American Airlines Flight 2293 made an emergency landing on Monday at San Francisco International Airport after developing problems in the plane's cabin wall, media reports said, citing aviation and airline officials. The Dallas-bound plane, which departed from SFO, reportedly turned around after an hour into the flight.

The incident took place after some of the cabin’s wall panels came loose, Matt Miller, an American Airlines spokesman reportedly said, adding that all 184 passengers and six crew members on board the Boeing 757 are safe. The incident is suspected to have been caused by a damaged air duct and maintenance workers are reportedly inspecting the aircraft.

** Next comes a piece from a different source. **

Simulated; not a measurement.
{"formula": "Zr3Pt3ZnAl2", "space_group": "Amm2", "property": "orbital make-up of the electronic states", "method": {"name": "r²SCAN, with Löwdin's projections of the states", "program": "our DFT code", "known_error": "In our tests on 61 crystals, our DFT code and VASP agreed within 0.05 eV on a centre and 1 point on a share nine times in ten, but another choice of orbitals often changes a share by 10 to 60% of itself, and typically moves a centre by 0.1 eV, or by 0.3 for an early metal's d and 0.7 for a metal's p."}, "notes": ["Our DFT code projects the states on free atoms' orbitals, made orthogonal by Löwdin's method, and our own script averages over energy, so counts and shares are approximate.", "A shell's centre is the mean energy of the middle 80% of its filled states, over all its element's atoms, and its marks are the means around their 10% and 90% points. Its count includes its share of the bonds, so a formally empty shell has one too.", "In our tests against measurement (in arXiv:1505.05245 and arXiv:2007.11150), r²SCAN put the d states of Zn and Cd 1.6 to 3.2 eV too high.", "Energies are from the Fermi level, and states are counted down to −12 eV, or −17 for Zr 4d, Zn 3d and Al 3p. A shell may have gaps between its marks, so its centre is a mean and needn't be a level. Weight in a distant band can pull a mark far out, and the centre too.", "Densities of states are of both spins, and are converged to about 5%, except beside narrow peaks and in dips. Those at the Fermi level are averaged over about 0.1 eV, so beside a steep edge they take in its tail.", "The rest of the states lies in shells that aren't named, such as most elements' outer s, or in no orbital, as between the atoms. Most metals' empty p shells aren't projected on, so their neighbours' counts and shares take in part of that weight.", "These states are calculated without spin–orbit coupling, which would split Pt 5d."], "values": {"filled_shells": {"Zr 4d": {"electrons_per_atom": 3.0, "centre_eV": -2.65, "lower_mark_eV": -5.8, "upper_mark_eV": -0.4}, "Pt 5d": {"electrons_per_atom": 8.9, "centre_eV": -4.2, "lower_mark_eV": -5.5, "upper_mark_eV": -2.7}, "Zn 3d": {"electrons_per_atom": 9.9, "centre_eV": -7.31, "lower_mark_eV": -7.5, "upper_mark_eV": -6.7}, "Al 3p": {"electrons_per_atom": 2.4, "centre_eV": -3.26, "lower_mark_eV": -6.6, "upper_mark_eV": -0.5}}, "states_at_the_fermi_level_per_eV_per_atom": 0.51, "mean_states_per_eV_per_atom_in_ranges_from_the_fermi_level": {"−1.5 to 0 eV": 0.57, "−0.3 to 0 eV": 0.52, "0 to 0.3 eV": 0.37, "0 to 1.5 eV": 0.61}, "shares_at_the_fermi_level_percent": {"Zr 4d": 53, "Al 3p": 18, "Pt 5d": 12, "the rest": 17}, "states_at_the_fermi_level_per_eV_per_atom_of_its_element": {"Zr 4d": 0.81, "Pt 5d": 0.19, "Zn 3d": 0.008, "Al 3p": 0.41}}, "structure": {"cell": {"a": 3.595, "b": 12.276, "c": 7.186}, "sites": [["Zr", "2a", 0, 0, 0], ["Zr", "4d", 0, 0.1973, 0.3873], ["Pt", "2a", 0, 0, 0.5968], ["Pt", "4e", 0.5, 0.1702, 0.0855], ["Zn", "2b", 0.5, 0, 0.3253], ["Al", "4e", 0.5, 0.1274, 0.721]], "relaxed_in": "r²SCAN", "starting_structure": "a calculated one from the Open Quantum Materials Database"}, "ground_state": {"method": "r²SCAN", "program": "our DFT code", "energy_above_hull_meV_per_atom": 0, "magnetic_order": "none"}, "notes_on_the_results": {"notes": ["Within 1.5 eV of the Fermi level the density of states, per eV and atom and averaged over about 0.1 eV, is highest (1.05) at +1.30 eV. Within 1.5 eV of the Fermi level it is lowest (0.26) at +0.30 eV."]}, "run_times": {"this_property": ["Our DFT code, r²SCAN single point with density of states (9 atoms, 360 k-points, 2,178-point k-mesh for the density of states): 40 s on 16 vCPUs (AMD EPYC)."]}}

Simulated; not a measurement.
{"formula": "BaMgAg2", "space_group": "Pmmn", "property": "Bader charges", "method": {"name": "r²SCAN, with Bader's analysis of the density", "program": "our DFT code", "known_error": "In our tests on over 100 crystals, our DFT code's and VASP's mean charges of an element differed by 0.01 e in the median, and by about 0.3 e at most, in perchlorates, where our DFT code's match a calculation with all the electrons."}, "notes": ["A Bader charge is not an oxidation state: in a salt it's usually smaller, and in an alloy it also counts how the atoms share the space.", "Our own script averages the atoms' charges, and gives any maximum of the density on a bond between two like atoms of a non-metal or metalloid to those atoms.", "Electrons between the atoms, as in an electride, count as an atom's unless the density has a maximum there."], "caution": "The crystal's structure or ground state is in some doubt; see the notes after the results.", "values": {"mean_charges_e": {"Ba": 1.21, "Mg": 1.25, "Ag": -1.23}, "mean_basin_volumes_Å3": {"Ba": 32.2, "Mg": 12.6, "Ag": 35.1}}, "structure": {"origin_choice": 2, "cell": {"a": 4.849, "b": 7.57, "c": 6.271}, "sites": [["Ba", "2a", 0.25, 0.25, 0.1389], ["Mg", "2b", 0.25, 0.75, 0.3663], ["Ag", "4e", 0.25, 0.0568, 0.6222]], "relaxed_in": "r²SCAN", "starting_structure": "a calculated one from the Alexandria database"}, "ground_state": {"method": "r²SCAN", "program": "our DFT code", "energy_above_hull_meV_per_atom": 26, "magnetic_order": "none"}, "notes_on_the_results": {"notes": ["The remaining notes are on the crystal's structure and ground state.", "Another structure of this formula, one from Alexandria in space group R-3m, lies 21 meV per atom below the crystal."]}, "run_times": {"this_property": ["Our DFT code, r²SCAN single point with Bader charges (8 atoms, 400 k-points): 27 s on 4 vCPUs (AMD EPYC)."]}}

"The air duct became inoperable and a few of the panels inside the plane came loose. There were no other issues. It was considered an emergency landing because it was an unscheduled landing," Miller said, according to CNN.

Miller reportedly said there was no loss of air pressure in the cabin, although the problem was initially believed to be linked to pressurization.

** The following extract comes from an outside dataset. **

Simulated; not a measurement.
{"formula": "Be2SiO4", "space_group": "R-3", "property": "relaxed structure and ground state", "method": {"name": "revPBE", "program": "dft", "in_general": "The crystal is relaxed with density functional theory in a plane-wave PAW code, using revPBE, a GGA functional, with spin. DFT starts from a learned potential's guess (PET-MAD or PET-OMat) where that lies near the starting structure, and from the starting structure too where the guess goes far. A few collinear magnetic orders are tried wherever a moment survives, and the relaxation keeps the starting symmetry unless such an order lowers it. All this is at 0 K, for perfectly ordered crystals, without zero-point energy, spin–orbit coupling, a Hubbard U or long-range dispersion forces."}, "structure": {"cell": {"a": 12.653, "c": 8.369}, "sites": [["Be", "18f", 0.0153, 0.2097, 0.4156], ["Be", "18f", 0.0165, 0.2111, 0.0844], ["Si", "18f", 0.0153, 0.211, 0.75], ["O", "18f", -0.0003, 0.6668, 0.5835], ["O", "18f", 0.0859, 0.2081, 0.5851], ["O", "18f", 0.0875, 0.2092, 0.2497], ["O", "18f", 0.0867, 0.2091, 0.9151]], "relaxed_in": "revPBE", "starting_structure": "a measured one from the Crystallography Open Database", "before_relaxation": {"space_group": "R-3", "cell": {"a": 12.472, "c": 8.251}, "sites": [["Be", "18f", 0.0159, 0.2102, 0.4156], ["Be", "18f", 0.0178, 0.2119, 0.0846], ["Si", "18f", 0.016, 0.2116, 0.7499], ["O", "18f", 0.0001, 0.6672, 0.5834], ["O", "18f", 0.0866, 0.2089, 0.5849], ["O", "18f", 0.0885, 0.2097, 0.2497], ["O", "18f", 0.0878, 0.2101, 0.915]]}}, "values": {"volume_Å3_per_atom": 9.21, "density_g_per_cm3": 2.84, "formation_energy_eV_per_atom": -2.61, "band_gap_eV": 5.86, "least_direct_gap_eV": 5.9, "magnetic_order": "none"}, "measured": ["Measured at an unlisted temperature: a = 12.472 Å and c = 8.251 Å (Downs and Gibbs, American Mineralogist 72, 769, 1987; COD 9001088). The relaxed volume is 4.4% larger. In the measured cell, the relaxed fractional coordinates put every atom within 0.02 Å of its measured place."], "notes_on_the_results": {"notes": ["Relaxed Be₂SiO₄: space group R-3, 42 atoms in the primitive cell, 9.21 Å³ per atom, 2.84 g/cm³", "Neighbours: Be1 and Be2 have 4 O at 1.66 to 1.68 Å [BeO₄ tetrahedron, angles 108 to 114°]. Si has 4 O (3 at 1.65 and 1 at 1.66 Å) [SiO₄ tetrahedron]. O1, O2, O3 and O4 have 1 Si at 1.65 to 1.66 Å and 2 Be at 1.66 to 1.68 Å. The shortest Be–Be distance is 2.77 Å, Be–Si 2.80 Å and Si–Si 3.79 Å.", "Formation energy: −2.610 eV per atom, from hcp Be (space group P6_3/mmc), Si (space group Fd-3m) and O₂ molecules.", "Magnetism: no moments survive from a start with parallel spins.", "Band gap (revPBE): 5.86 eV, indirect, from a point near k = (0, 0, 0.32) to Γ. At their nearest, the two edges' k-points lie 0.24 Å⁻¹ apart. The least direct gap is 5.90 eV, at Γ. Here k is in the reciprocal axes of the conventional cell."]}, "run_times": {"this_calculation": ["The learned potential PET-MAD, first guess at the structure, which DFT may not use (42 atoms): 22 s on 4 vCPUs (AMD EPYC).", "revPBE single point (42 atoms, 3×3×3 k-mesh, spin-polarised): 8 s on 4 vCPUs (AMD EPYC).", "revPBE single point (42 atoms, 5×5×5 k-mesh): 9 s on 16 vCPUs (AMD EPYC).", "revPBE relaxation (42 atoms, 3×3×3 k-mesh, 6 steps): 6 s on 16 vCPUs (AMD EPYC).", "revPBE single point with band energies (42 atoms, 3×3×3 k-mesh, bands at 51 k-points): 12 s on 16 vCPUs (AMD EPYC).", "revPBE single point with band energies (42 atoms, 3×3×3 k-mesh, bands at 10 k-points): 7 s on 4 vCPUs (AMD EPYC).", "Together these used 9.7 vCPU-minutes."]}}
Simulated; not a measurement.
{"formula": "Pd5AuSi", "space_group": "P4/mmm", "property": "Bader charges", "method": {"name": "r²SCAN, with Bader's analysis of the density", "program": "our DFT code", "known_error": "In our tests on over 100 crystals, our DFT code's and VASP's mean charges of an element differed by 0.01 e in the median, and by about 0.3 e at most, in perchlorates, where our DFT code's match a calculation with all the electrons."}, "notes": ["Sites are numbered by element in the order of the structure's list, and are given only where an element's atoms differ by 0.05 e or more.", "A Bader charge is not an oxidation state: in a salt it's usually smaller, and in an alloy it also counts how the atoms share the space.", "Our own script averages the atoms' charges, and gives any maximum of the density on a bond between two like atoms of a non-metal or metalloid to those atoms.", "Electrons between the atoms, as in an electride, count as an atom's unless the density has a maximum there.", "The values leave out spin–orbit coupling."], "structure": {"cell": {"a": 3.941, "c": 6.947}, "sites": [["Pd", "1a", 0, 0, 0], ["Pd", "4i", 0, 0.5, 0.2975], ["Au", "1c", 0.5, 0.5, 0], ["Si", "1b", 0, 0, 0.5]], "relaxed_in": "r²SCAN", "starting_structure": "a guess, made by putting other elements into another crystal's structure, and relaxing or resizing it with learned potentials"}, "values": {"mean_charges_e": {"Pd": -0.19, "Au": -0.19, "Si": 1.13}, "charges_of_unlike_sites_e": {"Pd1": -0.03, "Pd2": -0.23}, "mean_basin_volumes_Å3": {"Pd": 16.2, "Au": 17.8, "Si": 9.3}}, "ground_state": {"method": "r²SCAN", "program": "our DFT code", "energy_above_hull_meV_per_atom": 0, "magnetic_order": "none"}, "run_times": {"this_property": ["Our DFT code, r²SCAN single point with Bader charges (7 atoms, 810 k-points): 15 s on 4 vCPUs (AMD EPYC)."]}}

The Federal Aviation Administration will work with the airline to determine the problem before the plane is operational again, Ian Gregor, a spokesman for the agency, told Bay City News Service.

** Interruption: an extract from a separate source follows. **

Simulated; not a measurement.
{"formula": "Mg3PtAl3Ge2", "space_group": "P-62m", "property": "Bader charges", "method": {"name": "r²SCAN, with Bader's analysis of the density", "program": "our DFT code", "known_error": "In our tests on over 100 crystals, our DFT code's and VASP's mean charges of an element differed by 0.01 e in the median, and by about 0.3 e at most, in perchlorates, where our DFT code's match a calculation with all the electrons."}, "notes": ["A Bader charge is not an oxidation state: in a salt it's usually smaller, and in an alloy it also counts how the atoms share the space.", "Our own script averages the atoms' charges, and gives any maximum of the density on a bond between two like atoms of a non-metal or metalloid to those atoms.", "Electrons between the atoms, as in an electride, count as an atom's unless the density has a maximum there.", "The values leave out spin–orbit coupling."], "values": {"mean_charges_e": {"Mg": 1.62, "Pt": -4.37, "Al": 1.63, "Ge": -2.69}, "mean_basin_volumes_Å3": {"Mg": 6.2, "Pt": 39.8, "Al": 9.0, "Ge": 36.0}}, "structure": {"cell": {"a": 6.752, "c": 3.987}, "sites": [["Mg", "3f", 0.4018, 0, 0], ["Pt", "1a", 0, 0, 0], ["Al", "3g", 0.756, 0, 0.5], ["Ge", "2d", "1/3", "2/3", 0.5]], "relaxed_in": "r²SCAN", "starting_structure": "a calculated one from the Alexandria database"}, "ground_state": {"method": "r²SCAN", "program": "our DFT code", "energy_above_hull_meV_per_atom": 6, "magnetic_order": "none"}, "run_times": {"this_property": ["Our DFT code, r²SCAN single point with Bader charges (9 atoms, 768 k-points): 24 s on 4 vCPUs (AMD EPYC)."]}}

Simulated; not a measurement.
{"formula": "Ca2Pd2Ag", "space_group": "Immm", "property": "surface energy and work function", "of": {"face": "(1 0 1)", "terminations": ["Ag, with Ca at 0.80 Å beneath it as cut", "Ca, with 2 Pd at 1.18 Å beneath it as cut"]}, "method": {"name": "r²SCAN on a slab", "program": "dft", "known_error": "In our r²SCAN tests, work functions were 0.2 eV too low on average and up to 0.7 (37 faces of 16 crystals), and five elements' mean surface energies within 21% of measurement; compounds' are untested."}, "notes": ["The surface stress is rough: in our test on one face of a metal, it went from 0.8 to 1.9 N/m with the mesh and the thickness.", "The cut breaks 14.5 Ca–Ag (3.36 Å), 14.5 Ca–Pd (3.12 Å), 7.2 Pd–Ag (2.73 Å) and 3.6 Ca–Ca (3.41 Å) bonds per nm², for the two new faces together.", "The slab's two sides differ, so its energy and stress are their means, and any pair of numbers is in the order of the terminations.", "The slab is bare and stoichiometric. A learned potential (PET-OMat) chose its cut and starting positions, from which r²SCAN relaxed it, with its middle held. A reconstruction may have been missed, and no other thickness was tried."], "structure": {"cell": {"a": 4.475, "b": 5.787, "c": 8.421}, "sites": [["Ca", "4i", 0, 0, 0.2975], ["Pd", "4g", 0, 0.2689, 0], ["Ag", "2b", 0, 0.5, 0.5]], "relaxed_in": "r²SCAN", "starting_structure": "a calculated one from the Materials Project", "slab": {"atoms": 20, "thickness_A": 15.8, "surface_cell": {"a": 5.58, "b": 5.58, "gamma": 117.5}}}, "values": {"mean_surface_energy_J_per_m2": 0.99, "work_function_eV": [3.45, 2.49], "mean_tensile_surface_stress_averaged_over_directions_N_per_m": 1.3, "outer_atoms_move_out_from_slab_middle_A": [{"Ag": -0.21}, {"Ca": -0.15}]}, "ground_state": {"method": "r²SCAN", "program": "dft", "energy_above_hull_meV_per_atom": 0, "magnetic_order": "none"}, "notes_on_the_results": {"notes": ["Another cut of this face gives 0.97 J/m²."]}, "run_times": {"this_property": ["The learned potential PET-OMat, first guess at the structure, which DFT may not use (5 atoms): 8 s on 4 vCPUs (Intel Xeon).", "The learned potential PET-OMat, screening and relaxations of candidate slabs, 3 runs (at most 112 atoms): from 34 s (1 face) to 78 s (12 faces) on 16 vCPUs, summing to 2.5 min.", "r²SCAN relaxation in a fixed cell, 2 runs (cell with vacuum): 42 s (15 atoms, 81 k-points, 3 steps) and 96 s (20 atoms, 63 k-points, 4 steps) on 4 vCPUs (Intel Xeon).", "r²SCAN single point, 5 runs: from 45 s (15 atoms, 169 k-points, cell with vacuum) to 2.0 min (20 atoms, 130 k-points, cell with vacuum) on 4 vCPUs, summing to 6.2 min.", "r²SCAN relaxation in a fixed cell, 3 runs (cell with vacuum, 4 steps): from 25 s (20 atoms, 49 k-points) to 1.7 min (40 atoms, 28 k-points) on 16 vCPUs, summing to 3.0 min.", "r²SCAN single point, 4 runs: from 25 s (20 atoms, 100 k-points, cell with vacuum) to 64 s (40 atoms, 60 k-points, cell with vacuum) on 16 vCPUs (AMD EPYC), summing to 2.9 min.", "r²SCAN single point (5 atoms, 1,700 k-points): 44 s on 4 vCPUs (Intel Xeon).", "Together these used 2.9 vCPU-hours.", "These runs were for 5 cuts of its faces together."]}}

James Wilson, of Kyle, Texas, told The Associated Press, or AP, that he and his fellow passengers knew there was some problem with the plane within minutes of takeoff. Passengers reportedly panicked after the interior panels began coming off.

"It was the whole Row 14 on all sides, from the floor to the ceiling," Wilson, told AP. "It sounded like it was popping and banging so loud at first I thought stuff was coming out of the overhead compartments." He also added that cabin crew members were “pulling the panels apart and looking for daylight behind there.”

According to Wilson, the pilot announced the flight would continue on to Dallas, but changed his mind after inspecting the damaged panels himself, AP reported. Wilson reportedly said that he did not believe that the problem was caused due to a blown air duct.

American Airlines plans to send another plane to San Francisco to fly the passengers to Dallas on Tuesday, Miller said, according to AP.